Serenity on Marky-Mark
Another Wednesday, another bike ride. This time it was the Blackborow DS and I actually managed to get all of the Green Belt done. It was a slow rollin' affair though. I wasn't speeding through because it was wet and mucky, and I didn't bring my rain pants, or a fender.

So going slower was the order of the day, and I managed to keep pretty clean until the very end when I biffed trying to cross that ditch. Oh well!

I had fun and even met a fellow fat biker along the way. It was a colder ride, with temperatures in the mid to upper 30's for the entire ride. Precipitation was copious and in about every form one could imagine, mostly of the frozen types. At one point I am pretty sure I was walloped on the back of the hand by a chunk of slush. Maybe that fell off a tree as I went underneath it, or maybe it was flung down from the heavens, I don't know which.

The constant precipitation was making the trails constantly more wet, more mucky, and muddy. It never got real sloppy, but there was plenty of standing water and tacky dirt to just outright mud on the single track. I'm okay with that. I had time and a steady fat burn of a ride is just what the doctor ordered after Thanksgiving weekend.

Moss on the bridge.
Black Hawk creek on a dreary, rainy last day of November 2016.
There was a fat bike ride the night before on these trails. Seems as though it will be a weekly thing for a little while until they get their trails sorted over across town after the flooding this past Fall. I don't mind the extra traffic, but I did notice one thing that kind of irritated me and a thing I also find quite ironic. That would be the "lensing" of the trail wherever there was standing water. This is an old term used to describe what happens when riders tend to avoid water on the trail by riding around the puddles, causing a "lens" or widening of the tread.

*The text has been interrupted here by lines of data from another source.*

Estimates, from a fitted model

Columns: ML-estimated formation enthalpy [eV atom⁻¹]; ML-estimated highest phonon frequency [cm⁻¹]; ML-estimated atomic volume [Å³]; ML-estimated bulk modulus [GPa]; ML-estimated modulus of rigidity [GPa]
Si2Se3 | -0.51 580 26.4 18.8 11.0
Ti0.8La0.2H1.5 | -0.51 1376 9.71 104 48.6
V2Zn3S8 [Cmce] | -0.84 479 20.9 36.9 19.1
Na3TaO4 | -2.55 709 12.18 76 46.5
Co5F12 | -2.27 560 11.84 73 33.9
Ca3Zn22 [I41/amd] | -0.22 251 16.67 72 46.2
HfAl0.72Zn2.28 | -0.37 291 16.43 108 65
Na0.21Te0.79 [Pm-3m] | -0.27 149 33.7 21.4 8.5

ML estimates for known or invented materials (not simulated directly):

ML-r2SCAN meta-GGA gives Bi$_3$SbAu$_2$S$_7$ [P6$_3$/mmc] a hole effective mass m$_p$* of 0.97 mₑ.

# Output of a DFT surrogate for possibly hypothetical materials

[ML-DFT (r2SCAN)] Ca2LaFe2GaO8 (Pm): Debye temperature of the mean phonon frequency = 616 K
[ML-r2SCAN+U] Sr3LuMnCrO8 (Amm2): Debye temperature of the mean phonon frequency = 619 K
[ML-DFT (r2SCAN)] Rb3Li2AlMo4O16 (I-42d, no. 122): Debye temperature of the mean phonon frequency = 708 K
[ML-r2SCAN+rVV10] In2Se2Te (C2/m, no. 12): Debye temperature of the mean phonon frequency = 224 K
[ML-r2SCAN+rVV10] SbS2 (C2/m): Debye temperature of the mean phonon frequency = 357 K
[ML-DFT (r2SCAN)] La5Hf2O12 (C2/m, no. 12): Debye temperature of the mean phonon frequency = 529 K
[ML-DFT (r2SCAN)] Ti3C4 (R-3m, no. 166): Debye temperature of the mean phonon frequency = 906 K
[ML-DFT (r2SCAN)] BaLaSiP3 (P21): Debye temperature of the mean phonon frequency = 394 K
[ML-r2SCAN+rVV10] Hf2ZrFe3Sb2 (P1, no. 1): Debye temperature of the mean phonon frequency = 332 K
[ML-r2SCAN+rVV10] BaMn2O3 (Pm): Debye temperature of the mean phonon frequency = 497 K
[ML-DFT (r2SCAN)] RaHg2SnF8 (P2/m, no. 10): Debye temperature of the mean phonon frequency = 372 K
[ML-r2SCAN+rVV10] Mn3HgTe2Se2 (C2, no. 5): Debye temperature of the mean phonon frequency = 241 K
[ML-r2SCAN+rVV10] La2V5Sb3 (Cmcm, no. 63): Debye temperature of the mean phonon frequency = 301 K
[ML-DFT (r2SCAN)] BaTeO3 (R-3, no. 148): Debye temperature of the mean phonon frequency = 519 K
[ML-DFT (r2SCAN)] MgSiF6 (R-3, no. 148): Debye temperature of the mean phonon frequency = 753 K
[ML-DFT (r2SCAN)] K4SnO4 (P-31c, no. 163): Debye temperature of the mean phonon frequency = 443 K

Original trail directly behind my bike, the bandit line is to the left here.
  I chose this example above since it dramatically shows what I mean, but typically this is a much more subtle deal. In fact, in the example above, I don't mind the bandit line as it actually adds to the trail feature and isn't a textbook "lensing" of the trail, per se', but there are a lot of places out there where this has popped up now since the trail is getting a lot of usage during this wet period.

Anyway, what a lot of younger off roaders do not understand is that the tread, or the single track line, is actually a harder bottom than where you ride around the water puddles. Riding around the puddles erodes more land, detracts from the aesthetic appeal of the trail when things dry up, and actually ends up getting you more dirty than if you just rode straight through the water. But the biggest deal to me is that it widens out the tread and the single track becomes "not single track" every where there is water.

Keep Single Track Single Please!

Bridge Troll
 The ironic thing is that these folks supposedly were doing a fat bike ride and were avoiding doing "fat biking". I mean, it is why you got the thing, isn't it? To go through the mud, water, sand, snow, and rocks? It isn't a road bike, fer cryin' out loud! A little water on the trail is not to be avoided, it is to be celebrated and ridden through. Heck, if you are that afraid of getting you and your bike wet, slow down, take it easy, and grin all the way through. If that doesn't work, why are you even riding off road? 

Well, whatever. I am not going to be afraid to do a little swampin' out in the Green Belt, and I will be doing my part to Keep The Single Track Single.